CINCINNATI (Sheila Gray) — It’s an age old struggle.
Parents think teenagers don’t listen to them. Teens think parents don’t understand all of the issues they face. A group of Ohio high school students is trying to spark communication with a show they perform around the country.
One student actor’s brother died of leukemia. Others are children of divorce. Some are separated from parents, and some have been victims of bullying. These high school students have already been forced to overcome some of life’s biggest challenges. And they share how to survive them in a production called “Dead Serious About Life.”
The show touches on many of the issues teens face, from drinking and the pressure to have sex, to sexual abuse and suicide. Show Director Terri Hopton once asked them how many of them have contemplated suicide. She says three fourths raised their hands.

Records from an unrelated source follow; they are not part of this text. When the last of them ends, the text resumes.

Relaxed structures from a DFT study of atomic N adsorbed on Rh(111) precovered with 9.9 O per nm²

They can include metastable forms and reference structures, such as a clean host or a free molecule. Learned potentials proposed many of the starting structures, and made any amorphous part.

A slab (NO10Rh64), relaxed in rev-vdW-DF2 with the first 32 atoms held:
75
Lattice="10.7803 0 0 -5.3901 9.336 0 0 0 20" pbc="T T F"
Rh 0 1.556 6
Rh 2.695 1.556 6
Rh 5.39 1.556 6
Rh 8.085 1.556 6
Rh -1.347 3.89 6
Rh 1.347 3.89 6
Rh 4.043 3.89 6
Rh 6.738 3.89 6
Rh -2.695 6.224 6
Rh 0 6.224 6
Rh 2.695 6.224 6
Rh 5.39 6.224 6
Rh -4.043 8.558 6
Rh -1.348 8.558 6
Rh 1.348 8.558 6
Rh 4.043 8.558 6
Rh 1.347 0.778 8.2
Rh 4.043 0.778 8.2
Rh 6.738 0.778 8.2
Rh 9.433 0.778 8.2
Rh 0 3.112 8.2
Rh 2.695 3.112 8.2
Rh 5.39 3.112 8.2
Rh 8.085 3.112 8.2
Rh -1.347 5.446 8.2
Rh 1.347 5.446 8.2
Rh 4.043 5.446 8.2
Rh 6.738 5.446 8.2
Rh -2.695 7.78 8.2
Rh 0 7.78 8.2
Rh 2.695 7.78 8.2
Rh 5.39 7.78 8.2
Rh 8.087 0.007 10.328
Rh 0.008 0.01 10.378
Rh 2.697 0.009 10.359
Rh 5.389 0.001 10.37
Rh 1.359 2.34 10.395
Rh 4.039 2.334 10.404
Rh 6.733 2.33 10.357
Rh 9.431 2.319 10.4
Rh -2.687 4.662 10.379
Rh 0.004 4.663 10.352
Rh 2.688 4.657 10.351
Rh 5.387 4.654 10.37
Rh -4.04 7.006 10.379
Rh -1.342 7.001 10.391
Rh 1.355 6.994 10.375
Rh 4.041 6.996 10.38
Rh -0.042 1.55 12.618
Rh 5.426 1.58 12.618
Rh 6.729 3.843 12.614
Rh -1.345 3.859 12.612
Rh 0.017 6.28 12.648
Rh 2.683 6.256 12.613
Rh 5.373 6.265 12.622
Rh 1.338 8.537 12.564
Rh 4.066 8.547 12.564
Rh -4.093 8.551 12.64
Rh 8.068 1.56 12.654
Rh 4.052 3.922 12.656
Rh -2.724 6.211 12.661
Rh -1.294 8.562 12.652
Rh 2.695 1.524 12.872
Rh 1.329 3.905 12.994
N 2.707 9.218 13.665
O -1.341 5.434 13.811
O 6.689 5.403 13.838
O -2.692 7.796 13.829
O 1.196 0.703 13.904
O 4.21 0.731 13.91
O 6.71 2.358 13.928
O -0.173 3.01 13.933
O 4.046 5.541 13.85
O 1.351 5.656 13.94
O 2.837 3.132 13.972

A slab (NO10Rh64), relaxed in rev-vdW-DF2 with the first 32 atoms held:
75
Lattice="10.7803 0 0 -5.3901 9.336 0 0 0 20" pbc="T T F"
Rh 0 1.556 6
Rh 2.695 1.556 6
Rh 5.39 1.556 6
Rh 8.085 1.556 6
Rh -1.347 3.89 6
Rh 1.347 3.89 6
Rh 4.043 3.89 6
Rh 6.738 3.89 6
Rh -2.695 6.224 6
Rh 0 6.224 6
Rh 2.695 6.224 6
Rh 5.39 6.224 6
Rh -4.043 8.558 6
Rh -1.348 8.558 6
Rh 1.348 8.558 6
Rh 4.043 8.558 6
Rh 1.347 0.778 8.2
Rh 4.043 0.778 8.2
Rh 6.738 0.778 8.2
Rh 9.433 0.778 8.2
Rh 0 3.112 8.2
Rh 2.695 3.112 8.2
Rh 5.39 3.112 8.2
Rh 8.085 3.112 8.2
Rh -1.347 5.446 8.2
Rh 1.347 5.446 8.2
Rh 4.043 5.446 8.2
Rh 6.738 5.446 8.2
Rh -2.695 7.78 8.2
Rh 0 7.78 8.2
Rh 2.695 7.78 8.2
Rh 5.39 7.78 8.2
Rh 0.016 0.006 10.369
Rh 2.684 0.006 10.379
Rh 1.35 2.317 10.369
Rh 4.052 2.329 10.36
Rh 6.748 2.334 10.39
Rh 9.419 2.342 10.37
Rh -2.69 4.659 10.39
Rh 0.018 4.667 10.364
Rh 2.695 4.662 10.374
Rh 5.38 4.674 10.378
Rh -4.033 6.996 10.36
Rh -1.338 7.007 10.386
Rh 1.338 7.008 10.358
Rh 4.048 7.005 10.374
Rh 0 9.325 10.386
Rh 2.705 9.321 10.364
Rh 0.019 1.545 12.628
Rh 8.084 1.583 12.638
Rh -1.371 3.878 12.638
Rh 1.351 3.906 12.588
Rh 6.769 3.872 12.611
Rh 0.021 6.226 12.648
Rh 2.736 6.201 12.563
Rh 1.356 8.539 12.648
Rh 4.031 8.547 12.588
Rh -1.355 8.562 12.601
Rh 2.636 1.566 12.679
Rh 5.364 1.552 12.75
Rh 4.018 3.937 12.661
Rh -2.705 6.249 12.75
Rh 5.337 6.222 12.661
Rh -4.081 8.604 12.679
N 1.451 6.943 13.696
O 9.432 0.774 13.834
O 0.002 3.115 13.834
O 3.984 0.735 13.868
O 6.782 0.742 13.884
O 2.653 3.183 13.874
O 5.405 3.185 13.857
O -1.294 5.425 13.884
O 6.683 5.397 13.857
O 5.308 7.781 13.875
O -2.687 7.852 13.868

A slab (NO10Rh64), relaxed in rev-vdW-DF2 with the first 32 atoms held:
75
Lattice="10.7803 0 0 -5.3901 9.336 0 0 0 20" pbc="T T F"
Rh 0 1.556 6
Rh 2.695 1.556 6
Rh 5.39 1.556 6
Rh 8.085 1.556 6
Rh -1.347 3.89 6
Rh 1.347 3.89 6
Rh 4.043 3.89 6
Rh 6.738 3.89 6
Rh -2.695 6.224 6
Rh 0 6.224 6
Rh 2.695 6.224 6
Rh 5.39 6.224 6
Rh -4.043 8.558 6
Rh -1.348 8.558 6
Rh 1.348 8.558 6
Rh 4.043 8.558 6
Rh 1.347 0.778 8.2
Rh 4.043 0.778 8.2
Rh 6.738 0.778 8.2
Rh 9.433 0.778 8.2
Rh 0 3.112 8.2
Rh 2.695 3.112 8.2
Rh 5.39 3.112 8.2
Rh 8.085 3.112 8.2
Rh -1.347 5.446 8.2
Rh 1.347 5.446 8.2
Rh 4.043 5.446 8.2
Rh 6.738 5.446 8.2
Rh -2.695 7.78 8.2
Rh 0 7.78 8.2
Rh 2.695 7.78 8.2
Rh 5.39 7.78 8.2
Rh -0.025 4.653 10.333
Rh 8.094 0.004 10.381
Rh 1.328 2.334 10.354
Rh 4.045 2.33 10.37
Rh 6.744 2.337 10.374
Rh 9.438 2.32 10.4
Rh 2.693 4.67 10.366
Rh 5.398 4.675 10.381
Rh 8.076 4.674 10.4
Rh -1.356 6.981 10.352
Rh 1.354 6.99 10.369
Rh 4.05 7.008 10.373
Rh 6.726 7.007 10.393
Rh -2.699 9.332 10.358
Rh 0.004 9.33 10.37
Rh 5.39 9.32 10.392
Rh 2.695 1.602 12.542
Rh -1.314 8.547 12.54
Rh 5.28 1.502 12.597
Rh 0.044 1.589 12.626
Rh 1.359 3.885 12.564
Rh 3.956 3.857 12.611
Rh -0.002 6.247 12.562
Rh 2.655 6.208 12.573
Rh -2.65 6.261 12.631
Rh 1.267 8.515 12.612
Rh -1.316 3.914 12.656
Rh 8.051 1.551 12.781
Rh 6.711 3.871 12.78
Rh 5.37 6.21 12.82
Rh 4.016 8.556 12.822
Rh -3.97 8.611 12.88
N 0.095 4.733 13.683
O 6.566 0.698 13.858
O 9.503 0.861 13.892
O 1.472 0.99 13.916
O 5.226 3.016 13.857
O 8.163 3.162 13.914
O 3.876 5.357 13.868
O 6.841 5.471 13.892
O 2.528 7.691 13.866
O -2.457 7.795 13.914
O 5.394 7.785 13.973

A slab (NO10Rh64), relaxed in rev-vdW-DF2 with the first 32 atoms held:
75
Lattice="10.7803 0 0 -5.3901 9.336 0 0 0 20" pbc="T T F"
Rh 0 1.556 6
Rh 2.695 1.556 6
Rh 5.39 1.556 6
Rh 8.085 1.556 6
Rh -1.347 3.89 6
Rh 1.347 3.89 6
Rh 4.043 3.89 6
Rh 6.738 3.89 6
Rh -2.695 6.224 6
Rh 0 6.224 6
Rh 2.695 6.224 6
Rh 5.39 6.224 6
Rh -4.043 8.558 6
Rh -1.348 8.558 6
Rh 1.348 8.558 6
Rh 4.043 8.558 6
Rh 1.347 0.778 8.2
Rh 4.043 0.778 8.2
Rh 6.738 0.778 8.2
Rh 9.433 0.778 8.2
Rh 0 3.112 8.2
Rh 2.695 3.112 8.2
Rh 5.39 3.112 8.2
Rh 8.085 3.112 8.2
Rh -1.347 5.446 8.2
Rh 1.347 5.446 8.2
Rh 4.043 5.446 8.2
Rh 6.738 5.446 8.2
Rh -2.695 7.78 8.2
Rh 0 7.78 8.2
Rh 2.695 7.78 8.2
Rh 5.39 7.78 8.2
Rh 5.389 4.667 10.338
Rh 2.679 9.327 10.335
Rh 0 0.001 10.374
Rh 5.394 0.005 10.389
Rh -1.34 2.329 10.376
Rh 1.36 2.343 10.37
Rh 4.031 2.34 10.378
Rh 6.738 2.324 10.38
Rh -2.69 4.665 10.388
Rh -0.002 4.68 10.358
Rh 2.694 4.652 10.379
Rh -4.043 7.003 10.39
Rh -1.346 7.001 10.391
Rh 1.357 6.995 10.391
Rh 4.037 7.001 10.382
Rh -2.688 9.332 10.358
Rh -0.022 1.549 12.568
Rh 5.405 1.579 12.597
Rh 8.091 1.591 12.571
Rh -1.373 3.836 12.642
Rh 2.717 6.24 12.595
Rh -4.107 8.572 12.636
Rh 1.399 8.595 12.646
Rh 4.069 8.556 12.572
Rh 2.673 1.603 12.673
Rh 1.365 3.851 12.676
Rh 4.019 3.885 12.698
Rh 6.749 3.856 12.662
Rh -2.709 6.226 12.676
Rh 5.356 6.263 12.662
Rh 0.03 6.218 12.773
Rh -1.346 8.595 12.772
N 8.199 0.075 13.681
O 6.706 5.438 13.844
O 1.263 0.781 13.853
O 4.068 0.879 13.87
O -0.047 3.041 13.86
O 5.43 3.072 13.877
O -1.391 5.374 13.861
O 1.445 5.426 13.866
O 4.021 5.513 13.877
O -2.789 7.79 13.861
O 0.108 7.85 13.905

A slab (O10Rh64), relaxed in rev-vdW-DF2 with the first 32 atoms held:
74
Lattice="10.7803 0 0 -5.3901 9.336 0 0 0 20" pbc="T T F"
Rh 0 1.556 6
Rh 2.695 1.556 6
Rh 5.39 1.556 6
Rh 8.085 1.556 6
Rh -1.347 3.89 6
Rh 1.347 3.89 6
Rh 4.043 3.89 6
Rh 6.738 3.89 6
Rh -2.695 6.224 6
Rh 0 6.224 6
Rh 2.695 6.224 6
Rh 5.39 6.224 6
Rh -4.043 8.558 6
Rh -1.348 8.558 6
Rh 1.348 8.558 6
Rh 4.043 8.558 6
Rh 1.347 0.778 8.2
Rh 4.043 0.778 8.2
Rh 6.738 0.778 8.2
Rh 9.433 0.778 8.2
Rh 0 3.112 8.2
Rh 2.695 3.112 8.2
Rh 5.39 3.112 8.2
Rh 8.085 3.112 8.2
Rh -1.347 5.446 8.2
Rh 1.347 5.446 8.2
Rh 4.043 5.446 8.2
Rh 6.738 5.446 8.2
Rh -2.695 7.78 8.2
Rh 0 7.78 8.2
Rh 2.695 7.78 8.2
Rh 5.39 7.78 8.2
Rh 8.086 0.009 10.349
Rh 6.73 2.34 10.343
Rh 0.015 0.005 10.378
Rh 2.698 0.01 10.357
Rh 5.377 0 10.368
Rh -1.339 2.334 10.382
Rh 1.362 2.341 10.404
Rh 4.043 2.336 10.413
Rh -2.689 4.663 10.377
Rh 0.006 4.662 10.352
Rh 2.692 4.659 10.363
Rh 5.39 4.654 10.375
Rh -4.041 7.005 10.376
Rh -1.341 7.002 10.386
Rh 1.349 6.995 10.37
Rh 4.048 6.995 10.379
Rh 8.071 1.522 12.547
Rh 1.389 8.555 12.496
Rh 4.006 8.592 12.517
Rh -0.078 1.526 12.647
Rh 5.469 1.558 12.63
Rh 6.732 3.806 12.64
Rh -1.349 3.865 12.601
Rh 0.018 6.293 12.629
Rh 2.693 6.309 12.643
Rh 5.374 6.269 12.609
Rh -4.101 8.548 12.626
Rh -1.291 8.562 12.642
Rh 4.056 3.929 12.667
Rh -2.722 6.209 12.664
Rh 2.708 1.533 12.845
Rh 1.332 3.903 12.938
O -1.333 5.441 13.804
O 6.686 5.391 13.827
O -2.7 7.8 13.82
O 1.204 0.7 13.893
O 4.219 0.73 13.901
O 6.854 2.253 13.923
O -0.174 3.018 13.919
O 4.049 5.562 13.855
O 1.346 5.658 13.921
O 2.824 3.138 13.957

Hopton runs the non-profit which takes the production around the country and says she’s seen the show save lives.
“I get countless emails from students. One girl said I had 24 suicide notes written, and I just want you to know I saw the production tonight, and I came home and I burned them all,” said Hopton.
She believes kids see on the stage that there’s always hope. One quote from the play is, “If you would’ve held on just a little bit longer, you would’ve seen that everything was going to be fine.”
It’s not just the message which sets the show apart. It’s also what happens after it’s over. The student performers talk with kids in the audience after the show, and what they’ve found is they have a lot in common.
High School senior, actor Hannah Heismann met another teen whose brother was struggling with leukemia.
“It was hard to get through the day even, knowing that my brother wasn’t there. Directly relating to someone who shared the same struggle with me was very touching,” said Heismann.
High school senior, actor Jake Love was victimized by bullies. He says like most teens, he didn’t talk to his parents when he was having trouble.
“I just didn’t know what to say. I didn’t think they would do anything,” said Love.
Heismann lost her brother to leukemia. She says teenagers think their parents have never gone through what they’re experiencing, but her mom didn’t give up.
She said, “That was a big step for me, that my mom said, how about we go and get you some help?”
In more than 10 years of working with teens, the show’s director says they’ve all learned that kids just need to talk to someone.
“Whether it’s a school counselor, a parent, a teacher, they need to be talking about what they’re feeling,” said Hepton.
Opening up on stage is changing the kids in the show. They hope “Dead Serious about Life” will help more teens open up and change some outcomes for more families.
All of the teens in the show are volunteers. They raise donations to travel and perform around the country.